SWMM Nonlinear Reservoir Runoff Method and Its Application in XPSWMM and InfoWorks ICM

SWMM Nonlinear Reservoir Runoff Method and Its Application in XPSWMM and InfoWorks ICM

Unit hydrograph transform method for precipitation-runoff process is widely used by many H&H modeling tools, but EPA SWMM has its own method known as nonlinear reservoir runoff method which treats a subcatchment as a shallow reservoir and its runoff flow is a nonlinear function of the water depth of the reservoir by solving continuity equations (Figure 1). Since its introduction decades ago, SWMM nonlinear reservoir runoff method has been adopted by other H&H modeling tools such as XPSWMM and InfoWorks ICM.

Figure 1

Nonlinear reservoir runoff method can be mathematically described by continuity and Manning’s equations in Figure 2, where d, q, and then Q=q x A can be solved at each time step with given i, e, and f. Parameters required to carry out nonlinear reservoir runoff method include drainage area A, overland flow Manning’s n, depression storage ds, width W, and subcatchment slope S which should be measured along the overland flow path.

Figure 2

As can been seen from the equations, nonlinear reservoir runoff method eliminates the need of calculating Time of Concentration (TOC), which is often subjective and sometimes arbitrary, but it comes with its own price of estimating subcatchment characteristic width W.

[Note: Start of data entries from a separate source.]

According to r2SCAN with half a core hole, an O atom (neighbours Zn at 1.86 Å (which has 3 O), Ga at 1.89 Å (4 O), Zn at 1.95 Å (3 O), Zn at 2.17 Å (3 O); 2.7 Å from the defect) at an O vacancy (charge 0; the missing O was bonded to 1 Ga and 2 Zn; nearest metals Zn at 1.6 Å, Ga at 1.6 Å, Zn at 2.2 Å, Zn at 2.6 Å and Ga at 3.3 Å) in amorphous indium gallium zinc oxide with an atomic ratio of In:Ga:Zn = 1:3:6 (remark: such values missed their lab check; a learned potential made the glass) has a chemical shift of the O K absorption edge onset vs. the same atom with the defect absent of -0.38 eV and a defect-induced shift of the same atom's O K-edge absorption centroid of -0.07 eV.

According to HSE06 on r2SCAN+rVV10 geometries, t-Hf₀.₅Zr₀.₅O₂:Pb (P42/nmc) with 3.12% Pb on the cation sublattice and 1.56% charge-compensating V_O on the O sublattice (0 GPa, Zr₁₆Hf₁₅PbO₆₃ quasirandom supercell, single configuration) (remark: not checked against measurements) has a calculated energy band gap (counting any defect levels) of 4.41 eV.

According to harmonic transition-state theory on rev-vdW-DF2, acac ligand loss from Al(C₂H₅)(acac)* to give Al(C₂H₅)* and acac* on CoAl(110) with Al/Co termination (acac: acetylacetonate) (remark: this method missed its lab check on barriers; the saddle has no imaginary mode on a rigid slab; DFT didn't follow the whole path) has a log10 of the reverse rate constant in s⁻¹ at 300 °C, per site at unit coverages of 10.4.

At the vdW-DF2 level, CoCp2 adsorbed on bare W(110) (coverage 0.88 per nm², intact) (remark: the same calculation in r2SCAN+rVV10 missed its lab check; partly dissociated, with a bond stretched by over 18%) shows an Ead (negative values indicate attraction to the surface) of -2.46 eV.

According to DFT-r2SCAN, an O atom (bonded to 2 In and 1 Zn; to 1 In and 3 Zn without the defect; 3.82 Å from the defect) at interstitial H (charge -1; as a hydroxyl; nearest metals Zn at 2.4 Å, In at 2.5 Å, Zn at 2.7 Å, Zn at 2.7 Å and In at 2.9 Å) in amorphous In-Ga-Zn oxide (In:Ga:Zn = 2:1:2) (remark: not checked against measurements; a learned potential made the glass; metals trap two of the electrons, and in HSE06 such forms are almost never as stable as charge +1; includes a lasting rearrangement of the glass; without the cell's charged background, about 0.2 eV higher per unit of positive charge; with the core hole its sign may differ) has an initial-state contribution to the O 1s binding energy shift from the average over O atoms in the defect-free film of -0.84 eV and an O 1s binding energy shift in the initial-state approximation, relative to the same atom without the defect of -0.76 eV.

At the scalar-relativistic r2SCAN level, a free pair of neutral helium and manganese atoms (positive sign corresponds to δ+ on Mn, lowest electronic state obtained) shows an electric dipole moment μ(r = 0.6 Å) of 1.98 D, an electric dipole moment μ(r = 0.7 Å) of 1.81 D, an electric dipole moment μ(r = 0.8 Å) of 1.87 D, an electric dipole moment μ(r = 0.9 Å) of 1.37 D, an electric dipole moment μ(r = 1 Å) of 0.76 D and an electric dipole moment μ(r = 1.1 Å) of 0.04 D.

According to B2GP-PLYP-D3(BJ)//ωB97X-D3(BJ), the electron-induced heterolytic cleavage Ir(O)H → IrH⁺ + O⁻ in the gas phase (remark: not checked against measurements) has a thermochemical reaction threshold ΔE(0 K) of 12.29 eV.

According to one-shot HSE06 on r2SCAN+rVV10 orbitals and geometries, a free-standing (-111) film of 6 cation layers cut from monoclinic (P21/c) ZrO2 (bare, doped with 1 La for Zr and 1 interstitial H per 44 Å² cell, dopants in the outermost cation layer) (remark: not checked against measurements; the k-mesh can miss a band edge) has an IE (dopant-side face) of 6.42 eV, an ionization energy at the surface far from the dopants of 7.60 eV, a surface electron affinity on the side of the slab closer to the dopants of 1.35 eV, an electron affinity (EA) at the face farther from the dopants of 2.53 eV and a calculated energy band gap (counting any surface states) of 5.07 eV.

According to r2SCAN + Boltzmann transport with a constant mean free path, CaGa₄ in I4/mmm, no. 139 (r2SCAN lattice parameters and atomic positions) (remark: this method missed its lab check; so anisotropic that a polycrystal's value can lie far from the mean) has a 1/(e·abs(mean RH)) at 295 K of 1.14 ×10²² cm⁻³ and a Hall mobility per nm of mean free path at 295 K of 2.56 cm²/Vs.

According to RPBE, S-for-Al substitution at the Σ9 (221)[1-10] STGB of CsCl-type NiAl (area per solute atom of 0.74 nm²) (remark: not checked against measurements; the cut leaves faces that lie above the crystal's plain ones) has a solute-induced change in the work of separation per solute atom in the Rice-Wang model, lowest-energy site on either fracture surface (negative = embrittling) of -1.94 eV.

According to r2SCAN+rVV10, an inhibitor layer of (dimethylamino)trimethylsilane (bound by SiMe3(NMe2) → SiC3H9* + C2H6N*) on Mo(110), with half a layer of O in threefold hollows (2×1) (1.82 nm² cell, 0.6 molecules per nm²) (remark: sensitive to the site) has a mean Si–O bond distance between adsorbate and surface of 1.71 Å, a Bader charge of the largest adsorbed moiety of a molecule, averaged over the molecules of 0.85 e and a change in cell dipole moment relative to the uninhibited surface, positive with the positive end outward of 0.85 e Å.

According to DFT-r2SCAN, a Ga atom (bonded to 4 O; 2.68 Å from the defect) at an O vacancy holding one H (charge +1; as H on metal; the missing O was bonded to 1 In and 2 Ga; nearest metals Zn at 2.0 Å, In at 2.3 Å, Ga at 2.7 Å, Ga at 3.1 Å and Ga at 3.4 Å) in amorphous indium gallium zinc oxide with an atomic ratio of In:Ga:Zn = 1:4:1 (remark: such values missed their lab check; a learned potential made the glass; includes a lasting rearrangement of the glass) has a ⁷¹Ga NMR quadrupolar coupling parameter C_Q of 18.9 MHz and an asymmetry parameter η of the electric field gradient tensor of 0.57.

At the r2SCAN ΔSCF on HSE06 geometries level, a Ge atom (bonded to 4 O at 1.74 to 1.75 Å; 4.4 Å into the amorphous GeO2 from the interface) in a stack of atomistic model 2 of GeO₂ on the (001) surface of germanium (remark: atoms' shifts narrowly missed their lab check; one small model of the interface; includes this model's interface dipole) shows a ΔBE(Ge 2p) vs. the mean in the Ge interior of 2.13 eV.

According to r2SCAN on r2SCAN+rVV10 geometries, a freestanding (001)-oriented HfO₂ thin film 12 cation layers thick, cut from the ferroelectric orthorhombic Pca2_1 phase (P along c, adsorption of 1 OH⁻ on the P+ surface and 1 H⁺ on the P− surface per 26 Å²) (remark: not checked against measurements; sensitive to the arrangement of H) has a vacuum level of the positively polarized surface relative to the negatively polarized surface of 0.63 eV.

At the binary-encounter-Bethe (BEB) theory on Hartree-Fock orbitals with an ωB97M-V threshold level, gaseous TiF4(SMe2) (name: (dimethyl sulfide)tetrafluorotitanium) (remark: not checked against measurements; Hartree-Fock's electronic state may differ from DFT's) shows a maximum total electron-impact ionization cross section of 14.5 Å² and an electron energy at the peak of the ionisation cross section of 96 eV.

At the scalar-relativistic r2SCAN level, a free pair of neutral sodium and hafnium atoms (lowest state found, repulsive part of V(R), classical collision of moving Na with stationary Hf, lab-frame projectile energy) (remark: not checked against measurements) shows an elastic stopping cross section at 113 eV of 81.8 eV Å², an elastic stopping cross section at 339 eV of 141 eV Å², an elastic stopping cross section at 1129 eV of 244 eV Å² and an elastic stopping cross section at 3386 eV of 367 eV Å².

According to RPA@PBEsol//r2SCAN+rVV10, aniline adsorbed on a free monolayer of MoS2 (molecularly adsorbed at 0.72 per nm²) (remark: not checked against measurements) has an Ead (negative values indicate attraction to the surface) of -0.53 eV.

At the r2SCAN-D4//PBE0-D3(BJ) level, the gas-phase reaction Ni(EtCp)2 + HF → Ni(EtCp)F + EtCpH (remark: not checked against measurements) shows an enthalpy of reaction at 298 K of 62.4 kJ mol⁻¹.

According to transition-state theory on rev-vdW-DF2//r2SCAN+rVV10, the reaction [C11H19O2]* + MoCl5 → Cl* + [C11H19O2]MoCl4 at a full inhibitor layer of 2,2,6,6-tetramethyl-3,5-heptanedione (enol) (bound by Hthd + NH2* → C11H19O2* + NH3; 1.7 per nm²), less one molecule per cell, on amorphous Si₃N₄ film surface with NH₂ and NH site densities of 4.3 and 4.3 nm⁻², respectively (1.16 nm² surface unit cell, gas-phase pressure of 10 Pa) (remark: not checked against measurements; a higher saddle may lie on the way; from a constrained structure, not a true saddle; its edge-sharing tetrahedra may be unusually reactive; its electronic state is in doubt; one patch of a glass that a learned potential made; the adsorbed precursor is ionized, so this holds only at about one per cell; the reference layer relaxed to a lower form; the slab has a lower form; with estimated vibrations) has a base-10 logarithm of the per-site net rate in s⁻¹ at 250 °C, assuming no competing reactions of -26.0, a base-10 logarithm of the per-site net rate in s⁻¹ at 400 °C, assuming no competing reactions of -20.7 and a base-10 logarithm of the per-site net rate in s⁻¹ at 550 °C, assuming no competing reactions of -17.3.

At the DFT-HSE06 level, a Sb-on-Zn substitution (SbZn) in zincite (zinc monoxide) (charge +2, spin 1/2, about C3v symmetry, nucleus: Zn with 4 O at 1.96 to 2.05 Å, 5.16 Å from the atom with the most spin) (remark: this charge is never the stable one; the isotropic part lacks core polarization) shows an isotropic hyperfine coupling constant of ⁶⁷Zn of 2.23 MHz and a b(⁶⁷Zn) (hyperfine convention A∥ = a + 2b) of 0.23 MHz.

According to ωB97X-D3(BJ), gaseous IF4⁺ (singlet, cation of: iodine tetrafluoride) has a zero point energy (ZPE) of 0.270 eV, a lowest vibrational frequency in the harmonic approximation of 129 cm⁻¹ and a highest harmonic vibrational frequency of 778 cm⁻¹.

According to PBEsol on r2SCAN geometries, carbon on a nitrogen site at an I1-type (0001) stacking fault in aluminium nitride in P6₃mc, no. 186 (defect charge of -1) (remark: not checked against measurements) has a dopant segregation energy at the site closest to the fault plane, taken from the side of the polar fault with the lower dopant energy, negative values meaning segregation is favored of 0.019 eV and a minimum segregation energy over sites near the planar fault, for the side of the polar fault on which the defect has the lower energy, negative if bound to the fault of 0.006 eV.

At the rev-vdW-DF2//r2SCAN+rVV10 level, AlCl₃/GaN(10-10), clean surface (molecularly adsorbed at 1.01 per nm²) (remark: not checked against measurements; counts from the monomer, though the vapour can be largely dimers; at best metastable, as a reacted form is lower in r2SCAN+rVV10) shows an Ead (negative values indicate attraction to the surface) of -3.12 eV.

At the PBEsol + Landauer transport level, Ta substituting for Mo at the (112)[1-10] symmetric tilt grain boundary in C11b MoSi2 (4.89 solute atoms per nm²) (remark: the same calculation in r2SCAN missed its lab check on pure metals' clean boundaries; may not be converged; sensitive to the cell, as the crystal has few channels) shows a solute contribution to the specific grain boundary resistance of 29.2 fΩ m², a specific resistance of 42.9 fΩ m², an electron reflection coefficient R (mean) of 86.1 % and a Landauer–Büttiker conductance per unit area of 0.02006 ×10¹⁵ S/m².

According to scalar-relativistic ωB97M-V, a free pair of neutral aluminum and barium atoms (zero of energy at infinitely separated atoms, lowest electronic state obtained) (remark: not checked against measurements) has a V(r = 0.25 Å) of 7653.6 eV, a V(r = 0.3 Å) of 5100.4 eV, a V(r = 0.35 Å) of 3502.6 eV, a V(r = 0.4 Å) of 2458.8 eV, a V(r = 0.45 Å) of 1779.3 eV and a V(r = 0.5 Å) of 1328.5 eV.

According to vdW-DF2, CF₂ on the Ru(0001) surface covered by one monolayer of H occupying fcc threefold hollows (coverage 0.99 per nm², reacted: CHF2 (with H from the surface, on Ru)) (remark: not checked against measurements; other products may be lower) has an adsorption energy with surface reaction, referenced to the gas-phase molecule (exothermic negative) of -1.77 eV.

EPA SWMM 5.1 User’s Manual suggests that W be estimated as the quotient of the drainage area divided by the average maximum overland flow length. The maximum overland flow length is the length of the flow path from the remotest point to where the flow becomes channelized and it probably should be less than 100-500ft (common) or 1000ft (uncommon). In an idealized rectangular shaped subcatchment, the width W can be estimated for two scenarios as illustrated in Figure 3A, but for almost all the real world subcatchments, calculating their width W is tricky to say the least.

Figure 3A

For an irregular shaped subcatchment, the width W can be estimated by using a skew factor as explained in Figure 3B.

Figure 3B

Nonlinear reservoir runoff method assumes that overland flow becomes runoff at outfall instantly when reaching a channel and therefore the overland flow paths should reflect slow flow, such as over pervious surfaces, other than rapid flow over pavement. This assumption is only valid if a drainage area is small and its channel flow path is short. For this reason, if a subcatchment is too large or its shape is too irregular, it needs to be further delineated to smaller sizes before applying nonlinear reservoir runoff method. City of Winnipeg Wastewater Hydraulic Modeling Guidelines requires a subcatchment in InfoWorks to be less than 2 hectares (5 acres) when applying SWMM nonlinear reservoir method.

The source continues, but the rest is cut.